Because of the lower value of the dollar and increased demand abroad, American companies have sought new markets overseas. This includes small companies as well as large.
U.S. exports rose to more than $170 billion in June 2011 from $151 billion a year earlier and $128 billion in June 2009, the Commerce Department reported this month.
Small businesses helped fuel those numbers, according to Fred Hochberg, chairman of the U.S. Export-Import Bank, which finances U.S. exports. The agency said in September 2011 that since October 2010, it has approved a record-high $24.5 billion in export financing for companies of all sizes, including some 2,142 small businesses, up from 2,036 last year and fewer than 800 in 2006.
Small businesses selling overseas have significant concerns, among them that they might inadvertently violate the foreign state’s laws or trade practices or that their foreign clients won’t pay their bills. Small businesses already occupy a precarious position in the American marketplace. They often have to survive from month to month and are ill equipped to handle defaults on large payments or the potential liability of violating laws while attempting to achieve international growth.

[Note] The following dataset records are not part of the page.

O 5.238 1.739 14.7
O 1.659 1.77 14.723
O 5.44 8.031 14.672
O 8.971 7.98 14.753
O 3.426 0.343 15.887
O 7.049 0.309 15.904
O 7.132 6.55 15.922
O 10.821 6.591 15.887
O 5.312 3.863 16.171
O 8.983 10.141 16.168
O 12.39 10.121 16.21
O 8.92 3.799 16.305
Hf 5.301 1.576 16.735
Hf 5.408 7.848 16.741
Hf 1.709 1.607 16.79
Hf 3.55 4.748 16.819
Hf 7.113 4.669 16.803
Hf 8.931 7.859 16.795
Hf 7.132 10.922 16.771
Hf 10.682 11.065 16.83
O 7.174 8.781 17.135
O 7.022 2.449 17.366
O 3.555 2.377 17.487
O 10.729 8.622 17.498
O 5.367 5.954 17.637
O 9.022 5.998 17.608
O 8.81 12.22 17.628
O 12.346 12.28 17.622
O 7.148 4.579 18.89
O 7.074 10.782 18.879
O 3.692 4.534 18.955
O 5.57 8.088 19.028
O 10.512 10.809 18.962
O 1.652 1.785 19.052
O 8.857 8.204 19.235
O 5.308 1.855 19.413
Hf 10.842 8.856 19.646
Hf 3.413 2.623 19.729
Hf 5.468 5.856 19.651
Hf 8.786 12.075 19.657
Y 9.016 5.811 19.816
Y 12.402 12.079 19.809
Hf 7.075 2.737 19.938
Hf 7.154 9.004 20.062
O 3.881 6.817 20.527
O 3.223 0.42 20.656
O 7.295 0.506 20.696
O 8.906 3.7 20.702
O 7.081 6.735 20.699
O 12.377 9.954 20.74
O 5.579 4.256 20.851
O 8.403 10.538 20.962
O 10.138 8.852 21.607
O 3.815 2.621 21.782
O 6.966 2.621 22.005
O 12.445 12.202 22.086
O 9.142 5.847 22.163
O 6.981 8.793 22.192
Hf 3.661 0.751 22.71
Hf 9.006 3.669 22.747
Hf 10.696 7.217 22.693
Hf 6.96 0.723 22.77
Hf 5.343 3.878 22.822
Hf 7.356 6.679 22.755
Hf 8.844 9.906 22.849
Hf 12.552 10.187 22.75
O 5.321 6.108 22.862
O 10.35 11.244 23.204
O 1.787 1.484 23.275
O 7.214 11.16 23.443
O 7.31 4.657 23.487
O 5.327 1.623 23.675
O 3.524 4.189 23.712
O 8.865 7.923 23.663
O 11.73 8.675 23.675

Although small businesses face the same challenges as large businesses, they are not able to draw upon the same resources. Unlike large businesses, which frequently have pre-existing relationships with giant international law firms and consultants to ease their transition into foreign markets, small businesses need to identify and harness a team of advisors with appropriate experience and networks. They need to learn how to cultivate partnerships with smaller law firms and consultants that understand the needs of small businesses and can help them grow overseas.

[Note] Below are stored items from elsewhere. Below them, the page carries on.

Relaxed structures from a DFT study of these cases:
- an O vacancy with added 2 F near the interface of amorphous Al2O3 on amorphous InGaZnO4
- an O vacancy near the interface of amorphous Al2O3 on amorphous InGaZnO4

They can include metastable forms and reference structures, such as a clean host or a free molecule. Learned potentials proposed many of the starting structures, and made any amorphous part.

A periodic cell (Al52F2Ga20In20O157Zn20), relaxed in r2SCAN:
271
Lattice="11 0 0 0 11 0 0 0 25.6374" pbc="T T T"
O 0.258 9.95 0.231
O 7.562 9.533 0.252
Ga 8.286 3.857 0.374
In 2.569 4.013 0.496
Zn 6.927 0.307 0.682
Zn 3.481 0.623 0.714
O 5.717 7.228 0.683
In 3.578 7.583 1.012
Ga 5.674 5.353 1.108
O 1.393 7.758 1.098
In 9.398 9.131 1.064
O 5.814 3.292 1.202
O 8.94 5.422 1.165
In 10.934 6.195 1.183
O 3.817 5.463 1.302
O 9.094 2.742 1.633
Zn 0.002 2.94 1.647
O 3.328 9.86 1.575
O 0.386 1.01 1.736
O 3.042 2.276 1.667
Zn 1.451 9.666 1.827
O 0.922 4.531 2.189
O 5.832 0.329 2.382
O 8.796 10.644 2.48
Ga 5.806 2.164 2.588
O 9.656 7.611 2.562
O 6.372 5.593 2.898
Zn 8.448 5.888 3.025
Ga 10.372 0.339 3.099
O 4.282 7.752 3.057
Ga 2.843 2.075 3.463
Zn 8.863 2.916 3.532
O 0.419 9.775 3.508
In 4.274 9.918 3.469
O 1.046 6.762 3.719
O 7.163 2.137 3.845
O 4.597 2.719 3.908
Zn 4.98 4.728 4.007
Ga 1.327 4.917 3.988
Ga 10.742 8.04 3.998
In 7.373 10.952 4.137
O 2.914 0.399 4.157
Zn 2.875 7.162 4.245
O 9.373 4.583 4.292
In 6.017 7.359 4.276
O 1.618 3.05 4.37
O 10.108 1.496 4.502
O 6.019 9.418 4.464
O 3.197 5.229 4.582
O 7.924 6.917 4.987
O 2.963 8.866 5.132
Zn 1.62 10.233 5.051
Ga 5.728 2.449 5.514
O 8.763 10.081 5.479
O 6.171 4.263 5.553
Zn 0.119 2.985 5.671
O 10.65 8.163 5.801
O 0.849 4.941 5.922
O 6.596 0.918 5.958
In 8.276 5.012 5.981
O 5.065 6.854 6.117
In 2.791 4.088 6.407
In 9.767 0.561 6.492
O 4.15 2.368 6.597
In 8.648 8.26 6.592
O 0.822 10.768 6.743
Zn 0.275 6.562 6.753
In 3.884 8.319 6.934
O 9.732 2.639 7.043
Zn 2.749 0.956 7.102
O 1.502 2.544 7.173
O 4.148 10.423 7.317
Zn 5.657 5.412 7.355
O 9.384 6.332 7.392
O 1.74 7.696 7.616
In 6.349 10.852 7.693
O 7.436 4.428 7.805
O 7.037 8.841 7.816
Ga 0.805 9.304 7.901
O 4.011 4.539 8.058
O 8.44 0.419 8.155
In 8.093 2.556 8.528
Ga 4.415 2.724 8.556
O 6.079 1.891 8.666
O 10.123 9.065 8.667
In 0.251 3.061 8.794
Zn 8.524 5.53 9.033
O 4.201 8.34 9.043
O 3.317 1.192 9.109
O 5.955 6.131 9.235
Ga 3.87 10.235 9.227
O 1.954 9.777 9.345
O 10.917 1.152 9.589
O 9.45 3.826 9.645
Zn 2.261 7.603 9.574
In 6.314 8.16 9.67
O 5.676 10.425 9.843
O 1.703 3.919 9.988
In 9.351 10.907 10.009
Zn 1.629 0.53 10.093
O 8.335 7.066 10.242
Ga 9.999 7.91 10.18
Ga 4.7 5.284 10.267
O 4.549 3.417 10.38
O 0.504 6.929 10.394
Zn 6.1 1.309 10.599
O 8.062 1.502 10.594
O 3.223 6.397 10.731
Ga 2.879 3.007 11.166
O 9.769 9.369 11.352
In 1.219 5.332 11.607
O 2.196 1.395 11.672
In 9.254 2.827 11.676
O 3.417 9.33 11.809
Ga 4.256 7.497 11.933
O 5.925 8.467 11.911
O 5.465 5.9 11.967
Zn 7.557 6.236 11.965
O 0.026 3.621 12.242
O 5.209 1.26 12.29
O 8.135 4.469 12.358
Zn 5.019 10.338 12.373
O 2.828 4.214 12.528
O 10.126 1.057 12.772
Ga 0.959 1.262 13.011
O 8.326 7.707 13.204
Ga 9.814 8.91 13.163
Ga 2.303 9.051 13.283
Zn 4.336 4.939 13.354
O 0.566 8.227 13.424
O 3.282 7.272 13.458
O 0.582 5.58 13.657
Ga 6.71 8.399 13.726
Ga 5.891 2.071 13.764
O 7.741 2.157 13.812
O 1.585 10.73 13.826
Al 0.129 3.934 14.03
Al 7.846 4 14.027
O 6.293 10.166 14.003
O 5.875 3.912 14.108
O 1.092 2.481 14.338
Al 0.651 6.949 14.683
O 9.52 9.874 14.68
In 9.317 1.012 14.77
O 9.515 3.716 14.797
O 7.544 5.497 14.989
O 3.17 9.19 15.043
O 5.714 7.541 15.103
O 4.131 5.609 15.326
Al 3.693 7.443 15.277
O 5.299 1.373 15.419
Al 2.005 10.423 15.538
Al 5.846 5.329 15.643
Al 6.221 10.857 15.621
O 2.014 6.718 15.731
O 10.219 7.184 15.666
O 3.098 3.314 15.94
Al 1.437 2.434 16.106
O 0.718 4.197 16.146
Al 2.493 4.988 16.101
Al 8.633 6.441 16.063
O 7.839 0.269 16.195
Al 9.86 8.909 16.201
O 0.611 9.572 16.248
O 8.132 8.167 16.34
O 2.314 0.917 16.352
O 10.579 1.811 16.43
Al 4.558 2.587 16.54
Al 9.867 3.517 16.636
O 5.561 9.692 16.734
O 5.737 3.899 16.808
Al 6.412 8.033 16.802
O 8.11 2.766 17.182
O 8.97 5.063 17.157
O 6.653 6.182 17.239
O 3.994 7.629 17.236
Al 7.294 4.275 17.576
Al 7.951 1.119 17.723
Al 4.26 9.264 17.831
O 2.782 10.116 17.793
O 2.568 5.165 17.879
Al 1.097 9.461 17.948
O 4.298 1.781 18.122
O 1.554 2.465 18.111
O 10.24 8.959 18.194
Al 2.644 0.946 18.253
Al 2.814 6.835 18.328
O 10.342 3.463 18.482
Al 1.173 4.255 18.611
O 1.412 7.859 18.565
O 6.478 8.258 18.6
O 6.587 0.481 18.663
O 9.34 0.845 18.72
Al 10.894 1.77 18.683
O 0.664 10.993 18.824
O 0.122 5.676 18.867
Al 7.183 6.654 19.053
Al 10.667 7.354 19.127
Al 9.448 4.983 19.163
O 8.923 6.78 19.153
O 7.466 4.688 19.29
Al 9.835 10.3 19.375
Al 5.355 1.493 19.524
F 8.253 9.623 19.499
O 4.603 9.381 19.588
Al 6.472 9.866 19.626
O 3.578 6.744 19.925
O 2.886 0.687 20.091
O 1.869 4.251 20.346
O 0.423 1.867 20.449
O 6.05 6.355 20.399
O 6.117 2.776 20.508
Al 5.024 7.801 20.614
Al 1.13 0.147 20.684
Al 6.185 4.6 20.833
O 5.439 0.355 20.885
O 9.703 4.694 20.923
O 10.902 7.428 20.902
O 2.026 9.543 20.923
Al 2.973 5.504 21.02
O 10.458 10.292 20.999
Al 3.747 10.292 21.054
F 7.971 0.276 21.174
O 6.567 8.906 21.191
Al 1.269 2.99 21.458
O 4.374 4.556 21.614
Al 10.986 5.756 21.738
Al 1.323 8.149 21.718
Al 6.676 1.593 21.911
O 4.058 8.494 21.929
O 1.795 6.391 22.036
Al 7.585 9.863 22.215
O 8.266 2.454 22.411
Al 8.845 4.251 22.436
O 7.171 4.898 22.351
O 0.987 0.425 22.512
O 2.641 2.497 22.535
O 0.413 4.021 22.617
Al 10.559 10.308 22.813
O 3.804 10.954 22.844
Al 4.132 3.371 22.92
O 9.016 9.205 23.002
O 9.765 6.004 23.053
O 6.82 0.123 23.207
O 5.611 2.436 23.15
Al 2.418 0.891 23.314
O 0.59 8.815 23.255
O 4.978 6.469 23.621
Al 4.152 7.976 23.579
Al 6.547 5.817 23.735
Al 9.265 7.545 23.73
Al 5.22 10.86 23.88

By obtaining legal advice before entering a foreign marketplace, a business can develop the sound footing that it needs before it can take meaningful steps toward growth abroad. Law firms can also help businesses learn how to appropriately develop relationships with foreign governments and businesses. For example, we have helped our clients to identify local counsel, local accountants, translation services, and personnel locators.
Even after the recession ends, U.S. businesses will continue to need a working knowledge of foreign markets as demand for their services continues to rise.
There are a few important things that small business owners need to look for in a partner that will help them grow their overseas businesses: experience working overseas, the ability to make contacts with foreign businesses and governments, and an understanding of how small businesses work.